AB: Finally, I wanted to touch on your show at the Warhol museum. I am interested by this collaboration of sorts; works by two artists which seek to highlight black and Latino transgender culture and drag queens. When did you first encounter Warhol’s body of work Ladies and Gentlemen, and can you tell me how your paintings of Miami drag queens came into being?

DS: I had seen a few images of the Ladies and Gentlemen series before when looking into Warhol’s work, but had never seen them in person, nor did I know the full story behind that commission until working with Jessica Beck, who curated my solo show at the Warhol. She had a clear vision for curating one of my works into Warhol’s body of work on a separate floor of the museum.  

My paintings of Miami drag queens came to life through me being presented the opportunity to be an artist in residence at the Fountainhead Residency in Miami. I decided to use that opportunity as more of an onsite research project of sorts, and what I noticed was that there seemed to be a stark difference between the Miami drag scene and the Miami Beach drag scene.
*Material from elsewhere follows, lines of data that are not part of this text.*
Relaxed surfaces of Nb2GeC (P63/mmc)

Miller indices refer to the conventional cell with roughly a = 3.2 Å, c = 12.7 Å. A slab's termination, or an adsorbate's site, needn't be the most stable one. Unless it was free, the lattice is the bulk crystal's, which may come from another functional.

A (0001) slab (2 C, 2 Ge and 4 Nb atoms), relaxed in RPBE with the first 3 atoms held:
8
Lattice="3.2626 0 0 -1.6313 2.8255 0 0 0 25.5162" pbc="T T F"
C 0 0 10.579
Nb 0 1.884 11.749
Ge 1.631 0.942 13.767
Ge 0 1.884 7.137
Nb 1.631 0.942 9.413
Nb 0 1.884 15.783
C 0 0 16.99
Nb 1.631 0.942 18.077

A (0001) slab with CO added as an adsorbate (7 C, 6 Ge, 12 Nb and 1 O atoms), relaxed in RPBE with the first 15 atoms held:
26
Lattice="0 5.651 0 -4.8939 2.8255 0 0 0 25.5162" pbc="T T F"
Ge -3.263 1.884 5.887
Ge 0 1.884 5.887
Ge -1.631 4.709 5.887
Nb -1.631 0.942 8.163
Nb -3.263 3.767 8.163
Nb 0 3.767 8.163
C 0 0 9.329
C -1.631 2.826 9.329
C -3.263 5.651 9.329
Nb -3.263 1.884 10.499
Nb 0 1.884 10.499
Nb -1.631 4.709 10.499
Ge -1.631 0.942 12.517
Ge -3.263 3.767 12.517
Ge 0 3.767 12.517
Nb -1.62 4.703 14.488
Nb -0.003 1.894 14.559
Nb -3.273 7.532 14.559
C -1.636 2.838 15.733
C -0.013 5.649 15.733
C -3.275 5.659 15.764
Nb -3.202 3.82 16.871
Nb -1.647 6.514 16.871
Nb -0.155 3.857 16.958
C -1.499 4.632 18.277
O -2.53 5.229 18.766

A (0001) slab with CO added as an adsorbate (7 C, 6 Ge, 12 Nb and 1 O atoms), relaxed in RPBE with the first 15 atoms held:
26
Lattice="0 5.651 0 -4.8939 2.8255 0 0 0 25.5162" pbc="T T F"
Ge -3.263 1.884 5.887
Ge 0 1.884 5.887
Ge -1.631 4.709 5.887
Nb -1.631 0.942 8.163
Nb -3.263 3.767 8.163
Nb 0 3.767 8.163
C 0 0 9.329
C -1.631 2.826 9.329
C -3.263 5.651 9.329
Nb -3.263 1.884 10.499
Nb 0 1.884 10.499
Nb -1.631 4.709 10.499
Ge -1.631 0.942 12.517
Ge -3.263 3.767 12.517
Ge 0 3.767 12.517
Nb -1.644 4.684 14.549
Nb -3.25 7.509 14.549
Nb 0 1.916 14.557
C 0 0.004 15.621
C -1.646 2.829 15.795
C -3.248 5.655 15.795
Nb -3.331 3.715 16.851
Nb 0 3.886 16.91
Nb -1.563 6.54 16.852
C -4.893 8.196 18.322
O -4.893 3.754 18.742

A (0001) slab with CO added as an adsorbate (7 C, 6 Ge, 12 Nb and 1 O atoms), relaxed in RPBE with the first 15 atoms held:
26
Lattice="0 5.651 0 -4.8939 2.8255 0 0 0 25.5162" pbc="T T F"
Ge -3.263 1.884 5.887
Ge 0 1.884 5.887
Ge -1.631 4.709 5.887
Nb -1.631 0.942 8.163
Nb -3.263 3.767 8.163
Nb 0 3.767 8.163
C 0 0 9.329
C -1.631 2.826 9.329
C -3.263 5.651 9.329
Nb -3.263 1.884 10.499
Nb 0 1.884 10.499
Nb -1.631 4.709 10.499
Ge -1.631 0.942 12.517
Ge -3.263 3.767 12.517
Ge 0 3.767 12.517
Nb -3.263 1.884 14.536
Nb 0 1.883 14.535
Nb -1.631 4.708 14.535
C -1.623 2.82 15.745
C -0.008 5.646 15.745
C -3.263 5.66 15.741
Nb -4.893 6.59 16.838
Nb -1.632 6.59 16.838
Nb -3.263 3.771 16.872
C -3.263 3.818 19.003
O -3.263 3.843 20.169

Much of the materials I use in my work are from the same shops that drag queens find materials to construct their fantasy on to their bodies, so I felt like it was only natural to reach out to some queens there and shadow them for those four weeks in residence. I became fascinated by the urgency in which some of those queens do drag to cultivate community for queer youth people of colour, and, in particular, I was amazed by Miami being a place that was so tethered to the Caribbean, which is a place where blackness is quite a complex identity in terms of how and when someone identifies openly that way.

Being of Trinidadian descent, I felt really interested in how many immigrants identify with their homelands in such specific ways, and when queerness intersects those identities, it causes many people to leave their families and homelands for safety or acceptance. Many of the events I attended in which drag queens and kings were performing fundraised for LGBTQ affordable housing and other amazing initiatives, and I wanted to honour those individuals and all that they do. 

Devan Shimoyama: Shh … is on view at De Buck Gallery, New York, until 20 April. Devan Shimoyama: We Named Her Gladys is at Kavi Gupta, Chicago, from 23 March to 26 May 2019.